# YOUR GOAL:
According to the bank_statement_parser text, what does the GapReport class flag?

# EXTRACTED TEXT:
"""

Call .collect() to materialise the data.
import bank_statement_parser as bsp
# Read from the DB backend
df = bsp.db.FlatTransaction().all.collect()
Available classes¶
FlatTransaction¶
Denormalised transaction view joining all dimensions. One row per transaction with date, account, statement, and value columns.
FactBalance¶
Daily balance series per account. Forward-filled from statement data to cover every calendar date.
DimTime¶
Calendar dimension. One row per date spanning the full transaction date range, with year, quarter, month, week, and day attributes.
DimStatement¶
Statement dimension. One row per parsed PDF statement with statement date, filename, and batch timestamp.
DimAccount¶
Account dimension. One row per unique account with company, type, number, sort code, and holder.
FactTransaction¶
Transaction fact table. One row per transaction with foreign keys to dimension tables.
GapReport¶
Gap detection report. Flags periods where the closing balance of one statement does not match the opening balance of the next. Access .gaps for filtered gap rows only.
Output Files¶
Simple preset¶
| Format | File | Contents |
|---|---|---|
| CSV | export/csv/transactions_table.csv |
Flat transaction table |
| Excel | export/excel/transactions.xlsx |
Sheet: transactions_table |
| JSON | export/json/transactions_table.json |
Flat transaction table (JSON array) |
Full preset¶
| Format | Files / Sheets | Contents |
|---|---|---|
| CSV | export/csv/ — statement.csv, account.csv, calendar.csv, transactions.csv, balances.csv, gaps.csv |
Separate star-schema tables |
| Excel | export/excel/transactions.xlsx with sheets: statement, account, calendar, transactions, balances, gaps |
Star-schema workbook |
| JSON | export/json/ — statement.json, account.json, calendar.json, transactions.json, balances.json, gaps.json |
Separate star-schema tables (JSON arrays) |
Reporting feed (--export-format reporting)¶
| Preset | Path | Contents |
|---|---|---|
simple |
reporting/data/simple/transactions_table.csv |
Flat transaction table |
full |
reporting/data/full/ — statement.csv, account.csv, calendar.csv, transactions.csv, balances.csv, gaps.csv |
Star-schema CSV feeds |

"""

# PROVIDED DATA:
"""

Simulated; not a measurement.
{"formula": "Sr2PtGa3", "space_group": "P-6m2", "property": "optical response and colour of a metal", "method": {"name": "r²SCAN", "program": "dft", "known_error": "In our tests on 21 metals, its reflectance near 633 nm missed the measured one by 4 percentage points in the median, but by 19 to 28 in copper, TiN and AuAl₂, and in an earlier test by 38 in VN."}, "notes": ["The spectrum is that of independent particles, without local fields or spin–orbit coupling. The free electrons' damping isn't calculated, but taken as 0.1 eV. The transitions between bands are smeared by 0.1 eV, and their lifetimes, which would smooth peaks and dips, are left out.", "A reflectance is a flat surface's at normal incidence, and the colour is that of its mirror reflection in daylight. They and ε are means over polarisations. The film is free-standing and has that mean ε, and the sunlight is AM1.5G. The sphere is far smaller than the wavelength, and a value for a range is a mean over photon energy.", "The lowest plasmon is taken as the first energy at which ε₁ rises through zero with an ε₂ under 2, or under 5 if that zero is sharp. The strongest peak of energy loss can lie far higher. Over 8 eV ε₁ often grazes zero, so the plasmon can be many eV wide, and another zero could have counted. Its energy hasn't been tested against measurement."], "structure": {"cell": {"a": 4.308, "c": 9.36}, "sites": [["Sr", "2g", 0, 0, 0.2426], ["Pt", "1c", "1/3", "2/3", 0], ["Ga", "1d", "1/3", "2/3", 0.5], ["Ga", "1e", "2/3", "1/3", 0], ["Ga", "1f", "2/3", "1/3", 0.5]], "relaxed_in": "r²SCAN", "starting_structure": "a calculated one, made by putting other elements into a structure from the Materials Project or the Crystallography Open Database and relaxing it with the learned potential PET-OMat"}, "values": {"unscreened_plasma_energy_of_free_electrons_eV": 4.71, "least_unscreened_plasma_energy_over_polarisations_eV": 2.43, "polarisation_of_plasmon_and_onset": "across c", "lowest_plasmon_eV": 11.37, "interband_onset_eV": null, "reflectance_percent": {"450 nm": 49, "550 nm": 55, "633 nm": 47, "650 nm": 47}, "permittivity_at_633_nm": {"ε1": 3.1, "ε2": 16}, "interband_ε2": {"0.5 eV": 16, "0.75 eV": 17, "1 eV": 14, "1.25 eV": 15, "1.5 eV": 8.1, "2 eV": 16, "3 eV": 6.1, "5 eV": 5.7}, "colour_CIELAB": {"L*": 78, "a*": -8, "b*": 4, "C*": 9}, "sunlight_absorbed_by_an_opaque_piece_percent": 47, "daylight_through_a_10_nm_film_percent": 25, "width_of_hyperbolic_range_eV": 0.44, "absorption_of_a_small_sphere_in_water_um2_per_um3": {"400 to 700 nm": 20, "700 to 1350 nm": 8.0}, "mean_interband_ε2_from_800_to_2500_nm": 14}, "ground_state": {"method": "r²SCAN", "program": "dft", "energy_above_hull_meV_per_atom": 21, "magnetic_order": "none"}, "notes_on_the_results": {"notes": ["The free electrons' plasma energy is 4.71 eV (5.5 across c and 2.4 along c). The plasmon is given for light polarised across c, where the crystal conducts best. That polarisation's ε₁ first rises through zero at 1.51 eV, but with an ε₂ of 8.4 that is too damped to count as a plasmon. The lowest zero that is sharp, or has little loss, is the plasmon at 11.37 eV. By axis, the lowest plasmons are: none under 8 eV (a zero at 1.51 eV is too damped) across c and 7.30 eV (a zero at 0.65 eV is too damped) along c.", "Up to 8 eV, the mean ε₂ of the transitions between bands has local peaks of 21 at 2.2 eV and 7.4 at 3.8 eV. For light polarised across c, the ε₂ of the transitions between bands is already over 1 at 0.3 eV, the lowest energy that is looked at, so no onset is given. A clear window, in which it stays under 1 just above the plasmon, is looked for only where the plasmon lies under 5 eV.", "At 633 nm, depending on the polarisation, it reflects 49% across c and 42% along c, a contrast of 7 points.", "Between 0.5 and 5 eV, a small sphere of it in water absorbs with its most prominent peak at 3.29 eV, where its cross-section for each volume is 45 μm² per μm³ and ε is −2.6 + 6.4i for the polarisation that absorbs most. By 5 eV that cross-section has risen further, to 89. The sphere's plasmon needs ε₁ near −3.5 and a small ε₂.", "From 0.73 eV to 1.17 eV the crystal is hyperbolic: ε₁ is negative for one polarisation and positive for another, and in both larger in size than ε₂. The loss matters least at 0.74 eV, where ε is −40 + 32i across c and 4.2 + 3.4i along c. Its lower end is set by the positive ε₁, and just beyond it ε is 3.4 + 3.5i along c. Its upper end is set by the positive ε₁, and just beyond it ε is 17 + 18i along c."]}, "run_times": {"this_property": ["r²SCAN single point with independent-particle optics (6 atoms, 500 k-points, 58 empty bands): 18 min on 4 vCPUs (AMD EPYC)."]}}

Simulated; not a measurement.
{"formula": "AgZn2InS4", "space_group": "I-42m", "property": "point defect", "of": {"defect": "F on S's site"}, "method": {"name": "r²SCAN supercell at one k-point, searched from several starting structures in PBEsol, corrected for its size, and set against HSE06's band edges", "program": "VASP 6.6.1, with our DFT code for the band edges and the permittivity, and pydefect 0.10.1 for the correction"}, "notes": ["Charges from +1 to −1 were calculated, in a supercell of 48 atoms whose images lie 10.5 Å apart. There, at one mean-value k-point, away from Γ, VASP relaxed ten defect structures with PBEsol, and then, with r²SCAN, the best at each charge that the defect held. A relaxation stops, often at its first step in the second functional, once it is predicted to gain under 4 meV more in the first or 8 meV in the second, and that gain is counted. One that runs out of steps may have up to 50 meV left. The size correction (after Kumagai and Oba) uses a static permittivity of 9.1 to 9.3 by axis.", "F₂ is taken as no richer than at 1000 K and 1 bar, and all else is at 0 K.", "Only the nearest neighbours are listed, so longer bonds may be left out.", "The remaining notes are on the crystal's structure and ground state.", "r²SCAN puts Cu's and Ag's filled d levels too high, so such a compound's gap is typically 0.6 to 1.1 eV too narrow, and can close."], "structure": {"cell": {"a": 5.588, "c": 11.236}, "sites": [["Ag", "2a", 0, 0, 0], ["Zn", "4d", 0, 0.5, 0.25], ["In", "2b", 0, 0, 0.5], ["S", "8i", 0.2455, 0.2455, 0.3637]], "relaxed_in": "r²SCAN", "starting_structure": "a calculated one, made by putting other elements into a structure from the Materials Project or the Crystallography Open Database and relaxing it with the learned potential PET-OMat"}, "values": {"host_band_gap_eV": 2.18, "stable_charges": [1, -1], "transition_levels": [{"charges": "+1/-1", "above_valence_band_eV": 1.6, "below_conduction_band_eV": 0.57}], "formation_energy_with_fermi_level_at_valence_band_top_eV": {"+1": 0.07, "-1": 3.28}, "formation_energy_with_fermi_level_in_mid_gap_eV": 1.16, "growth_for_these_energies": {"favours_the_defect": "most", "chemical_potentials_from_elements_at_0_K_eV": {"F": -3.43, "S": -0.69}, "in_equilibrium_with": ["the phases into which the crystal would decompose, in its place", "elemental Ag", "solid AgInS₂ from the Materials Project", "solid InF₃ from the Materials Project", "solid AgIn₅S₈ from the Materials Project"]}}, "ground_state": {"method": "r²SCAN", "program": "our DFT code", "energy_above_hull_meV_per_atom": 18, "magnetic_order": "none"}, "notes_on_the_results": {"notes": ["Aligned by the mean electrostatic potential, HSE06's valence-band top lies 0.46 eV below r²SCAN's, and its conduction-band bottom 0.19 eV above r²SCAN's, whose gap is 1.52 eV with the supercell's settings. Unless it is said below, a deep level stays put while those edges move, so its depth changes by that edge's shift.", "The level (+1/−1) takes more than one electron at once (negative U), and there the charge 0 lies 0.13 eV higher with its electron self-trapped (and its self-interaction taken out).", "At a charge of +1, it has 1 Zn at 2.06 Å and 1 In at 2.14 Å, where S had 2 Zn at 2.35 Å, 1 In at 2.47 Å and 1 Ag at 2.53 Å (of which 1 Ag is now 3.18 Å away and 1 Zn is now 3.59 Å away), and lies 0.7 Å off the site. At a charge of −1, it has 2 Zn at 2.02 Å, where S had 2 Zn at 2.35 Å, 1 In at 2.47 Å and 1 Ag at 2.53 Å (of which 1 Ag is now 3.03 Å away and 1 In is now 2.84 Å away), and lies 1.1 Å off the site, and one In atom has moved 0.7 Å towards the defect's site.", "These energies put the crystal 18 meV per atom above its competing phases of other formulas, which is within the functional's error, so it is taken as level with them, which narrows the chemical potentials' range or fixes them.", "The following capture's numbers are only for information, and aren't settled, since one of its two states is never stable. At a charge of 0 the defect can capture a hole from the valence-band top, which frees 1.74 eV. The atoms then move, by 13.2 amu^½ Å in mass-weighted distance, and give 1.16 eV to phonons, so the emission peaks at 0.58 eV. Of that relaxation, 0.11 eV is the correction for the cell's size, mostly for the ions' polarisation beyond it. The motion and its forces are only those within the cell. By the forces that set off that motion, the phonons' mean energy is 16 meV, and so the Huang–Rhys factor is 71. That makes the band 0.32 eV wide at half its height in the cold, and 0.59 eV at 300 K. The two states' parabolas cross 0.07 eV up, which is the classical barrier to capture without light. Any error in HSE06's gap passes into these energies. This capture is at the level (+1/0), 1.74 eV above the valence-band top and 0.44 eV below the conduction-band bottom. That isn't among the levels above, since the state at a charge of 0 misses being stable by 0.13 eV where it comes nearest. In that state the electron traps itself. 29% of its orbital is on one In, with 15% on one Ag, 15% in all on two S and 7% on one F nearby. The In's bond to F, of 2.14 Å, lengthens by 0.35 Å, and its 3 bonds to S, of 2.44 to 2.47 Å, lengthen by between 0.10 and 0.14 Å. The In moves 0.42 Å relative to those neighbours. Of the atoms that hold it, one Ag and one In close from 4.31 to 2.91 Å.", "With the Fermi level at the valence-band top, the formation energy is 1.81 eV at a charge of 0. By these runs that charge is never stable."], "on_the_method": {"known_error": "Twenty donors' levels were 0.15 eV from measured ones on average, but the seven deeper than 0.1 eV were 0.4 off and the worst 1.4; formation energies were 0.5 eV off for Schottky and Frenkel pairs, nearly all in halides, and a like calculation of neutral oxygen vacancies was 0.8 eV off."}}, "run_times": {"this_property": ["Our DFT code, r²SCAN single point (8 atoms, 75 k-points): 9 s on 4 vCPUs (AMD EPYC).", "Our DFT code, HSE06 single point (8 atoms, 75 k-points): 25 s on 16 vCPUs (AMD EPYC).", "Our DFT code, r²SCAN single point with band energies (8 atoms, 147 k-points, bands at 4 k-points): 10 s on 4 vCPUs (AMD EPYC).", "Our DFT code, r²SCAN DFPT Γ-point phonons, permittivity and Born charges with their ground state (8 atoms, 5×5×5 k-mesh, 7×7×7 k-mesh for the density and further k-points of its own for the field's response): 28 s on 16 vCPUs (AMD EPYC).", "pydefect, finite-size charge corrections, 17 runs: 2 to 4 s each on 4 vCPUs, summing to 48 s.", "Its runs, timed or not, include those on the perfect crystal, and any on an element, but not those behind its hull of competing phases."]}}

"""
"""

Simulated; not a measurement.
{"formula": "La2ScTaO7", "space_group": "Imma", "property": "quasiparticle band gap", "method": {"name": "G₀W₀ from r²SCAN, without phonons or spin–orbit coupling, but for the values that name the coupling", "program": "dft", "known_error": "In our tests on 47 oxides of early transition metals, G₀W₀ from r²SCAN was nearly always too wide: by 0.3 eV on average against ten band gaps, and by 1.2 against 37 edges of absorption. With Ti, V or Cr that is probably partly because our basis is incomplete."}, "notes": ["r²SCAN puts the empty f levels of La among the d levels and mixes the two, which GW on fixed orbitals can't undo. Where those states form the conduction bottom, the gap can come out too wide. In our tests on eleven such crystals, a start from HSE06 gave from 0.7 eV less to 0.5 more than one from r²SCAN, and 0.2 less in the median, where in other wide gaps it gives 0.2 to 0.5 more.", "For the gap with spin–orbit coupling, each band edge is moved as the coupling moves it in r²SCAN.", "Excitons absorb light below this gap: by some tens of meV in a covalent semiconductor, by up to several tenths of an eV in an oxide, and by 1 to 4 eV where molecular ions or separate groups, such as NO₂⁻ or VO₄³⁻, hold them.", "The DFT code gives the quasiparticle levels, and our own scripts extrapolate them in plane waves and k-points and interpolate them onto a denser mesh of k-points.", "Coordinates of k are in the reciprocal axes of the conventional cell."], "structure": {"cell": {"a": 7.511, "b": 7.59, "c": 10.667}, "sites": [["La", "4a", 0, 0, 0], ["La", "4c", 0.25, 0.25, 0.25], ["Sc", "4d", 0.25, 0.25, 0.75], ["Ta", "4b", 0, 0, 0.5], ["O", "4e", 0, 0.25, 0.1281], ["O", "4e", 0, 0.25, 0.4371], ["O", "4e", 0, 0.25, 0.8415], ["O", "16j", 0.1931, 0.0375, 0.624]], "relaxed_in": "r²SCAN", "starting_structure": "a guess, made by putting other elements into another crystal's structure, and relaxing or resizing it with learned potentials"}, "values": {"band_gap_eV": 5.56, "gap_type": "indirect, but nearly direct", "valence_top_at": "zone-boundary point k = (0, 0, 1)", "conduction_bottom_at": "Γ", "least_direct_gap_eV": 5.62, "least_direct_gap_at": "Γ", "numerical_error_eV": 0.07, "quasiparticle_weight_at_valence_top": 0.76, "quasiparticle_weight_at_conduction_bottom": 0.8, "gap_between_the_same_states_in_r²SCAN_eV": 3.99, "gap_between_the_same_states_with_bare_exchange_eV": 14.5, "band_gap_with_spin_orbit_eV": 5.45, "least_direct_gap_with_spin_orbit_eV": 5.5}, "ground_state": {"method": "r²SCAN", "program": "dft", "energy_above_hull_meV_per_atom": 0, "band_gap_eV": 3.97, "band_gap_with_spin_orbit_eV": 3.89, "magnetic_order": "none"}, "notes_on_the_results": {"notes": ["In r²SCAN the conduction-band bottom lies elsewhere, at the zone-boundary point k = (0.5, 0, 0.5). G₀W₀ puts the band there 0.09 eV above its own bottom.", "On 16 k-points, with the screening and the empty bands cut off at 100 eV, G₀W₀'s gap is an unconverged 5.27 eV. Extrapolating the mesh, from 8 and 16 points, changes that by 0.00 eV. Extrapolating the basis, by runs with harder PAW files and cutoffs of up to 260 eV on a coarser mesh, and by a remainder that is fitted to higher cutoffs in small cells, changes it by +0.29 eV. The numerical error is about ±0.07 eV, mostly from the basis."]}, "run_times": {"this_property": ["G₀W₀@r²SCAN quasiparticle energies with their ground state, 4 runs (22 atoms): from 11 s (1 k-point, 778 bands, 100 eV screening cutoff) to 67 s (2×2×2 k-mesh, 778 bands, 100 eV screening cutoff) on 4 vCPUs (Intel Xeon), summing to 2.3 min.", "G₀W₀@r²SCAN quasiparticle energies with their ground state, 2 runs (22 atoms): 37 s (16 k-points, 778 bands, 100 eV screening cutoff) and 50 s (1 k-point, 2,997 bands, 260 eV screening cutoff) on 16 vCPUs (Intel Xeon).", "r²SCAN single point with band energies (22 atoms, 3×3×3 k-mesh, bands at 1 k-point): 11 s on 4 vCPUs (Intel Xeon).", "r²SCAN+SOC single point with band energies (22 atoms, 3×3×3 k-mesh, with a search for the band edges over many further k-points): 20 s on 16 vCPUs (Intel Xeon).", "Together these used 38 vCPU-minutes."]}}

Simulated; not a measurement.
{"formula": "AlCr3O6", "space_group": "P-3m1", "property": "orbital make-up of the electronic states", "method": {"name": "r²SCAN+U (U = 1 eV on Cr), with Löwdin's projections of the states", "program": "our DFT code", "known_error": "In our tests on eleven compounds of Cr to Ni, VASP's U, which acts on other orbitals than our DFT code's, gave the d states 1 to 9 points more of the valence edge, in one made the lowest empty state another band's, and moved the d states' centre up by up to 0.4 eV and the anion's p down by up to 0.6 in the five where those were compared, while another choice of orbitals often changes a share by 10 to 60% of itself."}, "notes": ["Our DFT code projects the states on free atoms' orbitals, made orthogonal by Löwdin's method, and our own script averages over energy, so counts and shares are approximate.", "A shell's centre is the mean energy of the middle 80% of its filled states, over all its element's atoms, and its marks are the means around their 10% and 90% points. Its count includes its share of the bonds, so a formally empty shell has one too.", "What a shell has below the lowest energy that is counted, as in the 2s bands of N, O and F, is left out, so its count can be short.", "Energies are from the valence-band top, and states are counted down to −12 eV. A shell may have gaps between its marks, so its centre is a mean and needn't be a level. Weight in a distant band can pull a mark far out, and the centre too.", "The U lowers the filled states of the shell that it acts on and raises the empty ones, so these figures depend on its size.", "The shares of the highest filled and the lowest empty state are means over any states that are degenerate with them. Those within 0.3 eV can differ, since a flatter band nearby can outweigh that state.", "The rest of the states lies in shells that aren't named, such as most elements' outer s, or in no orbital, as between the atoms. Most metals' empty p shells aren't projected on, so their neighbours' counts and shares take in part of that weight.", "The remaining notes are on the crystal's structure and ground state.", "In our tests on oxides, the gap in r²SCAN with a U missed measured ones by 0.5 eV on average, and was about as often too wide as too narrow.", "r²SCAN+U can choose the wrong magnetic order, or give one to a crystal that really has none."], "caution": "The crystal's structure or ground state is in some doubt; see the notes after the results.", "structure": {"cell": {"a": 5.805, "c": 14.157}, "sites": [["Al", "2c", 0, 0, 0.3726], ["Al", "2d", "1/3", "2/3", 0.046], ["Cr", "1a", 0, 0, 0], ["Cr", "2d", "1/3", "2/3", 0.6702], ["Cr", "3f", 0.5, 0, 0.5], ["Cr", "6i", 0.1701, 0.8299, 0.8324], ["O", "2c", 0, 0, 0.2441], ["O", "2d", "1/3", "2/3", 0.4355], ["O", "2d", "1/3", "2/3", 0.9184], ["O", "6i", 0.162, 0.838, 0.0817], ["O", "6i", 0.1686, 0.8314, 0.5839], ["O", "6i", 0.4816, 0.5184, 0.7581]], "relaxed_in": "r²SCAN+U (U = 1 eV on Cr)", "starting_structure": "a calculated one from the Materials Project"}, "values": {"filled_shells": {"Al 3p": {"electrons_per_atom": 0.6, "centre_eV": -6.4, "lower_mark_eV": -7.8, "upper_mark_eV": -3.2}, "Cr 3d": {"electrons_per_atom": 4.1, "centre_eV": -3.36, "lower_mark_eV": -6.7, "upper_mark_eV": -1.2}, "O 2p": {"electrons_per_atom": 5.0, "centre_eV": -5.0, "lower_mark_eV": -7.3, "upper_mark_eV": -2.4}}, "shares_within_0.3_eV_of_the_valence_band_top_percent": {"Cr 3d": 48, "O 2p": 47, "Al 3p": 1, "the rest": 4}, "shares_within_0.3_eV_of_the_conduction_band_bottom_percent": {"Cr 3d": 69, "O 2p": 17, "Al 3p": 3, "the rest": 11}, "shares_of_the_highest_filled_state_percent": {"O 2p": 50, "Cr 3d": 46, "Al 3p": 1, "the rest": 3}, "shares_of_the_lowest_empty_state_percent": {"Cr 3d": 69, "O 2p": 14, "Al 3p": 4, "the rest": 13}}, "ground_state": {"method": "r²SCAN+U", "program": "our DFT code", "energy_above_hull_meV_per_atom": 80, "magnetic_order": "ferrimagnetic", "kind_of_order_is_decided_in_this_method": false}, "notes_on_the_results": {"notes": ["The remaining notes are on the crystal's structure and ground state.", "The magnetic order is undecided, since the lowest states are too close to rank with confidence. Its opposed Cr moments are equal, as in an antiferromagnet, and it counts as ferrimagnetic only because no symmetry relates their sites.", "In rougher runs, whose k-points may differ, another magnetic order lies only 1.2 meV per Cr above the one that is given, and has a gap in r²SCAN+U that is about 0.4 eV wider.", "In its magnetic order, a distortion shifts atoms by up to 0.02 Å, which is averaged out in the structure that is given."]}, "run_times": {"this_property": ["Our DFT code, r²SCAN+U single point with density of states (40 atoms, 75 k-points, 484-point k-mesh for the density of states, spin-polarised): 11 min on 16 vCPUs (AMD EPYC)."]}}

"""
"""

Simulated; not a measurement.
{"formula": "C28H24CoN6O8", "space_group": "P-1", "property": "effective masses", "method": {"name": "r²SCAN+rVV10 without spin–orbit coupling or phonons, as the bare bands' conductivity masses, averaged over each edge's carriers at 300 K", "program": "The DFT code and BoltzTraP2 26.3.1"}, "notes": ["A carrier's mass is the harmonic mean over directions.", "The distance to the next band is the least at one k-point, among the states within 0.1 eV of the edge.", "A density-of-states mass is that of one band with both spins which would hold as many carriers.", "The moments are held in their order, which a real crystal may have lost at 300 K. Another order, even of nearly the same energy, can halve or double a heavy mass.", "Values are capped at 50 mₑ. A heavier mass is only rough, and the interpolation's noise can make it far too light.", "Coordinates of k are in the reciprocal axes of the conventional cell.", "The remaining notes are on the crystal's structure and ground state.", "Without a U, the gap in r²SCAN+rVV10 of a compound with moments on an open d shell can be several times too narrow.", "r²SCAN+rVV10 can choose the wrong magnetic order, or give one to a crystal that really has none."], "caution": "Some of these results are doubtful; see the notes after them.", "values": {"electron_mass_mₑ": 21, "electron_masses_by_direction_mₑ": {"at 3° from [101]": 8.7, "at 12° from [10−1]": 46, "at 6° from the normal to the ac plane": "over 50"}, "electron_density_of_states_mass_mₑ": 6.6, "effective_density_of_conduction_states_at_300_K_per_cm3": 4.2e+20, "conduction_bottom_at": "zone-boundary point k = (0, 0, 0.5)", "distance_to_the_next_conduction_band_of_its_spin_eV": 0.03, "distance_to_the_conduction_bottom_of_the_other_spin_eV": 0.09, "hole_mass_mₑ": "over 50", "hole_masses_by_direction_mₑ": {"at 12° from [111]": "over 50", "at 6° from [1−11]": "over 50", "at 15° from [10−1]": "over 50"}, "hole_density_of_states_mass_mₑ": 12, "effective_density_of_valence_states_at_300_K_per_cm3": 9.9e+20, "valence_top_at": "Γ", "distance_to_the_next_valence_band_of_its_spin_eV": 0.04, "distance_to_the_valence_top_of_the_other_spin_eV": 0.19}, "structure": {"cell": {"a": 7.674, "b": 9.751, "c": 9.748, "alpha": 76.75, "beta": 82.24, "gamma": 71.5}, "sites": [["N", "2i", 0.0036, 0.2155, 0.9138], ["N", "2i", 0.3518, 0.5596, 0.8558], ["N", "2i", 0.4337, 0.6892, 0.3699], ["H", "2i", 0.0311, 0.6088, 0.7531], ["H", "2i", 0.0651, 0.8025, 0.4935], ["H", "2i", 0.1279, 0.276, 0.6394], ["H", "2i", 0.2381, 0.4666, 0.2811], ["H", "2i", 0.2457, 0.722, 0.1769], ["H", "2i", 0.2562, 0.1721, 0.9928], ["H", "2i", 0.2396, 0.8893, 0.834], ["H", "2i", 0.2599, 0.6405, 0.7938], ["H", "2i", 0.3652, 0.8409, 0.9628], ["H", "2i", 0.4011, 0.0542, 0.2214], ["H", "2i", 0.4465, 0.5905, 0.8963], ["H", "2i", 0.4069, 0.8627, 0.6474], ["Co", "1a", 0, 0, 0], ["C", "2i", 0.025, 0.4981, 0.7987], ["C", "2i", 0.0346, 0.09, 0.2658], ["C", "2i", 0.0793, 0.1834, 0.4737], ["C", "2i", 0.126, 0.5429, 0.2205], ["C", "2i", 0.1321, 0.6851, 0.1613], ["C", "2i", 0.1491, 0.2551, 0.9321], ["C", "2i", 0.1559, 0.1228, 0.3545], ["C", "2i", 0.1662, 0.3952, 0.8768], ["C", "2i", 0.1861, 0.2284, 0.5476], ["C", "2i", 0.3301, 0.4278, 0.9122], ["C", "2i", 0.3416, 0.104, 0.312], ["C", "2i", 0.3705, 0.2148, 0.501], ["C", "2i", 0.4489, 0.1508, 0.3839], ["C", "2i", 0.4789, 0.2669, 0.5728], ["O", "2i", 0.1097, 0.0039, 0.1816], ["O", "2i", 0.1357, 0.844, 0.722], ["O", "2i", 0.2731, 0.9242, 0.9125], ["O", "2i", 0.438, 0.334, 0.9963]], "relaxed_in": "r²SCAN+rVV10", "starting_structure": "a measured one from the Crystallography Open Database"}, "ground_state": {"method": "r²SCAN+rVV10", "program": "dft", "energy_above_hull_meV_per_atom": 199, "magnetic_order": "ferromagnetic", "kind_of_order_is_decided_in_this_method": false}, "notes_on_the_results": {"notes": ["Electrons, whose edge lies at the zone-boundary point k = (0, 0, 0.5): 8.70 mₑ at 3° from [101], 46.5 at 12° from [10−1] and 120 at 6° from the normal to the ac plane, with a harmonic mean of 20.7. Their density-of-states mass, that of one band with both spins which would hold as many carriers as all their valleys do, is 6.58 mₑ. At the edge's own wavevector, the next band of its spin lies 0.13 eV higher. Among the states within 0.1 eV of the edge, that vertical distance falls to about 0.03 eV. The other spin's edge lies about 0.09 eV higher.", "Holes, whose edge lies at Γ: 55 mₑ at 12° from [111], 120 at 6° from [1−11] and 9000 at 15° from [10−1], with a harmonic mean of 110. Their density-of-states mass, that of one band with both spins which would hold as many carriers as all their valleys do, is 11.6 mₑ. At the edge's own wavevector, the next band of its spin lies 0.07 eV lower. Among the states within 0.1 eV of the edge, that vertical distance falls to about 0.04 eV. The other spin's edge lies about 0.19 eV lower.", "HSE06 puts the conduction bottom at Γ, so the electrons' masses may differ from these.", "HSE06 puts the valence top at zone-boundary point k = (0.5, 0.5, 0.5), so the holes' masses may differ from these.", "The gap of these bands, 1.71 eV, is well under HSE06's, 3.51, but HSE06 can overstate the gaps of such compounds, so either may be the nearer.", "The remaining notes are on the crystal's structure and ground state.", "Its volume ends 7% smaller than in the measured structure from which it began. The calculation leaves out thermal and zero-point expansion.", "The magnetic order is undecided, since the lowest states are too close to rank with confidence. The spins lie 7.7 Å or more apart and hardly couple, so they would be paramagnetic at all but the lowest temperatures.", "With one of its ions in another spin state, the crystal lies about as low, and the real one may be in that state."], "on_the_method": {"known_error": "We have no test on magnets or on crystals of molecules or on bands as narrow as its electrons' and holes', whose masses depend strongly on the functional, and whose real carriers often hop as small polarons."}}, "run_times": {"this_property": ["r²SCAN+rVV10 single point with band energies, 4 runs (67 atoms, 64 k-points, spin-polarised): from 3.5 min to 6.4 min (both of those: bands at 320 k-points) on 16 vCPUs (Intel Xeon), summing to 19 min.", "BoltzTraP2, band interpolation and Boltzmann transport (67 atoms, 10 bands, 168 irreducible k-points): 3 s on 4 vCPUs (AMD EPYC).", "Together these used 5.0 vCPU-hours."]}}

"""

# REPLY TO THE EXERCISE:
Periods where the closing balance of one statement does not match the opening balance of the next.